What is the rule when it comes to using numbers in content? Should we use numeric symbols or spell them out? I don’t definitively know, but that won’t stop me offering some standards around which how I like to operate.

First things first: I think dates and big numbers should always be represented numerically. They’re simply too tiresome to spell out, unless for some quirky or emphatic reason. What I’m really talking about is the instances where we want to use smaller numbers.

1 example to start. It looks awkward if you begin a sentence with a number, unless it’s a bulleted or numbered list.

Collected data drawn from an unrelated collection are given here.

compound; symmetry; theory; result
AuCdSb; F-43m; r2SCAN; "D_calc 9.94 g/cm^3; decomposition energy ΔEd (compound minus competing phases) 8 meV/atom; cohesive energy (E_coh) 2.48 eV/atom; density of states at the Fermi level 0.24 per eV per atom"
Bi6UO12; R-3; r2SCAN; "D_calc 8.96 g/cm^3; decomposition energy ΔEd (compound minus competing phases) -13 meV/atom; cohesive energy (E_coh) 4.55 eV/atom"
Si4O7F2; P1; r2SCAN+rVV10; "D_calc 2.34 g/cm^3; cohesive energy (E_coh) 6.26 eV/atom"
Ca2Ga2Sb; R-3m; r2SCAN; net magnetization 0.00 μ_B/atom
NbMnCo2; Fm-3m; r2SCAN; volume per atom 13.3 Å³/atom
ErOAt; P4/nmm; r2SCAN+rVV10; ΔEf -2.95 eV/atom
HgPSe2S; P-1; rev-vdW-DF2; volume per atom 25.2 Å³/atom
MnGa2Se4; I-4; r2SCAN+rVV10; "largest principal effective mass of holes 1.85 mₑ; splitting between the top two valence bands at the VBM 0.26 eV; minimum CB to CB+1 separation ΔE_min around the CBM 0.06 eV; smallest energy separation to the next band among states near the valence band maximum 0.04 eV"
SiTeSe; I212121; r2SCAN+rVV10; ΔEf -0.28 eV/atom
LiCaAlH6; P312; r2SCAN; volume per atom 10.3 Å³/atom
LiSrAs; P-6m2; r2SCAN; net magnetization 0.00 μ_B/atom
HfTaSe4; P2/m; optB86b-vdW; "D_calc 8.08 g/cm^3; decomposition energy ΔEd (compound minus competing phases) 34 meV/atom; density of states at the Fermi level 0.34 per eV per atom"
Calculated properties

Task: estimate the OFR2 result for neutral interstitial Kr in La₃Se₂S (space group P-3m1, trigonal) (24-atom host supercell).
Answer: density of states within about 0.4 eV of the Fermi level 0.558 states/eV per atom

Q: What does MS2 give for neutral interstitial O in Hf₃ZrCN₃ (space group Pm-3m, cubic) (32-atom host supercell)?
A: The density of states within about 0.4 eV of the Fermi level is 0.231 states/eV per atom.

Q: What does DFT (r2SCAN) give for a neutral vacancy on the Zn sublattice in Y₃PdZn₂ (space group P4/mmm, tetragonal) (24-atom host supercell)?
A: The density of states within about 0.4 eV of the Fermi level is 0.688 states/eV per atom.

Task: estimate the r2SCAN-L result for Zr₂O (space group P-3m1, trigonal).
Answer: density of states within about 0.4 eV of the Fermi level 0.351 states/eV per atom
| formula | space group | case | theory | result |
|---|---|---|---|---|
| hexagonal Al3Zr5C | P63/mcm | (10-10) face, terminated by Al over Zr | r²SCAN | outer atoms move out from slab middle (Al) 0.01 Å |
| cubic YOF | F-43m | (110) face, terminated by YOF over YOF | r²SCAN | outer atoms move out from slab middle (Y) -0.19 Å; outer atoms move out from slab middle (O) -0.20 Å; outer atoms move out from slab middle (F) 0.24 Å |
| tetragonal Sc2Sr3O5Te | P4/mmm | (102) face, terminated by a half-occupied layer of Sr over O | r²SCAN | outer atoms move out from slab middle (Sr) -0.64 Å |
| rhombohedral Ca3P2O8 | R-3m | (10-11) face, terminated by a half-occupied layer of Ca over Ca and O | r²SCAN | outer atoms move out from slab middle (Ca) -0.58 Å |
| AuSc3O6 | P-1 | (100) surface, ending in O over Sc | r²SCAN | outer atoms move out from slab middle (O) -0.17 Å |
| tetragonal In3BiTe2 | I4/mmm | (101) face, terminated by a half-occupied layer of Bi over In | r²SCAN+rVV10 | outer atoms move out from slab middle (Bi) 0.09 Å |
| orthorhombic Sr2BN2Cl | Pnma | (100) face, terminated by Cl over Sr | r²SCAN | outer atoms move out from slab middle (Cl) 0.29 Å |
| Ca2RhZn3 | R-3m | (10-11) surface, ending in half a plane of Zn over Ca | r²SCAN | outer atoms move out from slab middle (Zn) -0.31 Å |
| orthorhombic Sn2Al2Sr3 | Immm | (101) face, terminated by a half-occupied layer of Sr over Sn | r²SCAN | outer atoms move out from slab middle (Sr) -0.01 Å |
| tetragonal ThB4 | P4/mbm | (100) face, terminated by ThB over B | r²SCAN | outer atoms move out from slab middle (B) 0.02 Å; outer atoms move out from slab middle (Th) -0.05 Å |
| V3AsTe3 | P63/m | (10-10) surface, ending in Te over V | r²SCAN | outer atoms move out from slab middle (Te) 0.11 Å |
| hexagonal Sn6V6Ho | P6/mmm | (0001) face, terminated by a half-occupied layer of Sn over Sn | r²SCAN | outer atoms move out from slab middle (Sn) 0.08 Å |
| hexagonal Ga3IrSc3Si2 | P-62m | (10-11) face, terminated by a half-occupied layer of Ga over Sc | r²SCAN | outer atoms move out from slab middle (Ga) -0.15 Å |
| Mg2GaVN4 | Pmn21 | (110) surface, ending in Ga over N | r²SCAN | outer atoms move out from slab middle (Ga) -0.35 Å |
| monoclinic LaSO4Cl | P21/c | (010) face, terminated by La over O | r²SCAN | outer atoms move out from slab middle (La) -0.48 Å |
| orthorhombic Au3YCa2 | Cmmm | (110) face, terminated by a half-occupied layer of Au over Ca, Au and Y | r²SCAN | outer atoms move out from slab middle (Au) -0.29 Å |
| Cs4PbO4 | P21/c | (101) surface, ending in 2 O over O | r²SCAN+rVV10 | outer atoms move out from slab middle (O) -0.61 Å |
| hexagonal ZnO | P63mc | (10-10) face, terminated by a half-occupied layer of ZnO over ZnO | r²SCAN | outer atoms move out from slab middle (Zn) -0.43 Å; outer atoms move out from slab middle (O) -0.07 Å |
| rhombohedral Cu4SrAs2 | R-3m | (0001) face, terminated by a half-occupied layer of Sr over As | r²SCAN | outer atoms move out from slab middle (Sr) -0.25 Å |
| Mn3GaN | Pm-3m | (111) surface, ending in half a plane of N over Mn3Ga | r²SCAN | outer atoms move out from slab middle (N) -0.19 Å |
| SrCo(AsO4)(OH) | P212121 | (010) surface, ending in O over H and 2 O | r²SCAN+U | outer atoms move out from slab middle (O) -0.16 Å |
| monoclinic Ti4NiS8 | C2/m | (20-1) face, terminated by a half-occupied layer of Ni over 4 S | r²SCAN | outer atoms move out from slab middle (Ni) -0.69 Å |
| aragonite-type LaBO3 | - | (100) face, terminated by BO3 over 2 La | r²SCAN | outer atoms move out from slab middle (B) -0.12 Å |
| rhombohedral Sn2ZnCa4 | R-3m | (01-12) face, terminated by a half-occupied layer of Zn over 2 Ca | r²SCAN | outer atoms move out from slab middle (Zn) -0.19 Å |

Simulation summary

NaMnO2 (space group No. 59); HSE06 hybrid DFT; formation energy from the elements: -1.90 eV/atom
LiLu2NbO6 (space group No. 146); HSE06 hybrid DFT; calculated minimum direct energy gap: 5.65 eV; mass per unit volume: 7.05 g/cm^3
ordered WI1.5Br1.5 (space group No. 189); r2SCAN+U+rVV10; net spin moment: 0.00 μB per atom
K2CdSiS4 (space group C2); r2SCAN+rVV10; mean atomic volume: 25.6 Å3/atom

formula	space group	method	result
KAg3Se2	C2/m	r²SCAN	effective electron mass at 3° to the c direction 0.14 m₀; conduction-band effective mass along b 0.18 m₀; electron effective mass m* along a direction tilted 3° from the reciprocal axis a* 0.21 m₀
Cs3Pd2Br7	I4/mmm	r2SCAN+rVV10	in-plane (ab) electron effective mass 0.85 m₀; electron effective mass along c 40 m₀
C10H10N4O2	P-1	r2SCAN+rVV10	effective mass of electrons (20° from the normal to the a–c plane) 6.0 m₀; me* at 24° from [1−11] 17 m₀; me* at 9° from [10−1] 22 m₀
RbTmP4O12	P21/c	r²SCAN	electron m* at 14° relative to the a–b plane normal 0.51 m₀; conduction-band effective mass along b 0.53 m₀; effective electron mass at 14° to the a direction 0.55 m₀
Ag5(PO4)F2	Amm2	r²SCAN	me*[100] 0.34 m₀; electron effective mass along c 0.50 m₀; conduction-band effective mass along b 0.60 m₀
La2CoPtO6	R-3	r2SCAN+U	in-plane (ab) electron effective mass 2.5 m₀; electron effective mass along c 2.5 m₀
C4H6Ag2Mo4N6O13	P-1	r2SCAN+rVV10	effective electron mass at 2° to the a direction 11 m₀
Li2Pb3US6	C2/m	r²SCAN	conduction-band effective mass along b 6.7 m₀; electron effective mass m* along a direction tilted 8° from the reciprocal axis a* 9.5 m₀; effective electron mass at 8° to the c direction 21 m₀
Computed values

* free-standing (111) slab of polar orthorhombic (Pca21) ZrO₂ with 5 cation layers, bulk P along [001], H₂O surface density of 3 per 46 Å² on each of the two faces: LDA on r2SCAN+rVV10 geometries (remark: not checked against measurements; includes the effect of the field from its faces' net charge) slab energy in excess of the bulk crystal and free H₂O at 0 K, divided by the total area of both surfaces -0.192 J/m², energy measured from the monoclinic (P21/c) bulk and a reservoir of free H₂O at 0 K -14.8 meV per cation
* vacuum-separated HfO₂ (110) slab containing 2 cation planes and constructed from the tetragonal structure (space group P42/nmc), 3.6 × 3.6 × 5.2 Å cell setting, bare surfaces, lateral lattice parameters relaxed under symmetry constraints, areas from the unrelaxed slab: r2SCAN on r2SCAN+rVV10 geometries (remark: not checked against measurements; the film left that phase as it relaxed, and what it became depends on the search) surface excess energy per unit area relative to the parent crystal, averaged over both sides 2.424 J/m², relative energy ΔE referenced to monoclinic P21/c bulk 2114.8 meV per cation, absolute vacuum-level difference between the two surfaces 0.00 eV
* free-standing (101) slab of polar orthorhombic (Pca21) Hf₀.₅Zr₀.₅O₂ with 8 cation layers, polar axis c, Hf and Zr in alternate planes, at -1.5% biaxial strain, bare, faces named by its polarization as cut: one-shot HSE06 on r2SCAN+rVV10 orbitals and geometries (remark: not checked against measurements; the film left that phase as it relaxed, and what it became depends on the search) surface excess energy per unit area, averaged over both sides and referenced to the equally strained crystal 1.779 J/m², E − E_bulk(monoclinic P21/c, unstrained) 580.4 meV per cation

According to MS-B86bl, B_Ge in Mg2GeO4 (Fd-3m, cubic) (site fraction 1/8) has a total spin magnetic moment of the cell of 1 μB and a maximum site-projected spin moment of 0.183 μB. According to r²SCAN+rVV10, Ge_N in Ba4N2FBr (R-3m, rhombohedral) (site fraction 1/8) has a total spin magnetic moment of the cell of 1 μB and a maximum site-projected spin moment of 0.494 μB. At the BEEF-vdW level, At_i (q = 0) in BaH2At (Cm, monoclinic) (32-atom simulation cell) (remark: doubtful: the cell, or its vacuum, may be too small for this result) shows a total spin magnetic moment of the cell of 0.333 μB and a maximum site-projected spin moment of 0.112 μB. According to optB88-vdW, Rh_Si in Lu2Si2O7 (C2/m, monoclinic) (x_Rh = 25%) has a total spin magnetic moment of the cell of 1 μB and a maximum site-projected spin moment of 0.545 μB.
1. AuAs3Te4 (space group I4/mmm): r2SCAN+rVV10 distance between the nearest gold and tellurium atoms 2.89 angstrom, distance between the nearest arsenic and tellurium atoms 2.91 angstrom
2. V4CrAl (space group C2/m): r2SCAN closest V–V contact distance 2.53 angstrom, distance between the nearest vanadium and chromium atoms 2.55 angstrom, distance between the nearest chromium and aluminum atoms 2.62 angstrom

Simulation summary

Mo(cyclo[CCHCHCHCH])(CO)₂(NO)/Mo(321) by optB88-vdW//rev-vdW-DF2 (remark: the same calculation in rev-vdW-DF2 missed its lab check) → reaction energy of formation from solid molybdenum and the gases CH₄, H₂O, NH₃ and H₂ 5.72 eV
DFT results

Compound & Case & Functional & Remark & Distance from the attacked C to the double bond's other C [Å] & C(attacked)–O(molecule) distance [Å] & Internuclear distance r from the transferred H to the O of the attacking molecule [Å] & Distance from the double bond's other C to the transferred H [Å] \\
\hline
hydrogenated amorphous carbon (a-C:H) with 36% H (modelled as C96H54) & reaction C=C + H2O → C(OH)-CH of one molecule with one C=C bond, at one 1.34 Å bond picked for a low transition state, with the attacked C bonded to 3 C, and the double bond's other C to 1 H and 2 C at angles of 116° and 128° to the bond, with the molecule beside it, before it reacts & r2SCAN+rVV10 & the glass is a bond-switching model & 1.35 & 3.21 & 0.97 & 2.60 \\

The key is consistency I think. If you’re going to use a small number a small number of times, spell the small number out. It can be quite emphatic and also easy on the eye. If you’re set on numerals, be consistent, but try not to begin sentences with a number. Here’s an example of a post I wrote where I spell out the numbers consistently and refer to dates numerically. Spoiler alert: you can’t click on that post until after January 1st 2020. I’ve never ever published a link to a document available in the future before, it feels slightly odd.

Where do you stop the bigger the numbers get, and how do you punctuate? I’m OK with seventeen. I’m also OK with twenty-three, if the context is right and there aren’t too many numbers in the content. What about one hundred and thirty-eight? It’a bit unwieldy isn’t it, and did I get the hyphen right? The higher the number, the more unwieldy, unless it’s a round number, naturally.

So, spelling out numbers depends on the 3 C’s: consistency, context and common sense. And would you believe it, according to this source you only need to hyphenate the numbers between 21 and 99, or twenty-one and ninety-nine. Technically, then, we’d write thirty-two million, seven hundred and ninety-eight thousand, four hundred and fifty-six, though why we wouldn’t put 32,793,456 is lost on me.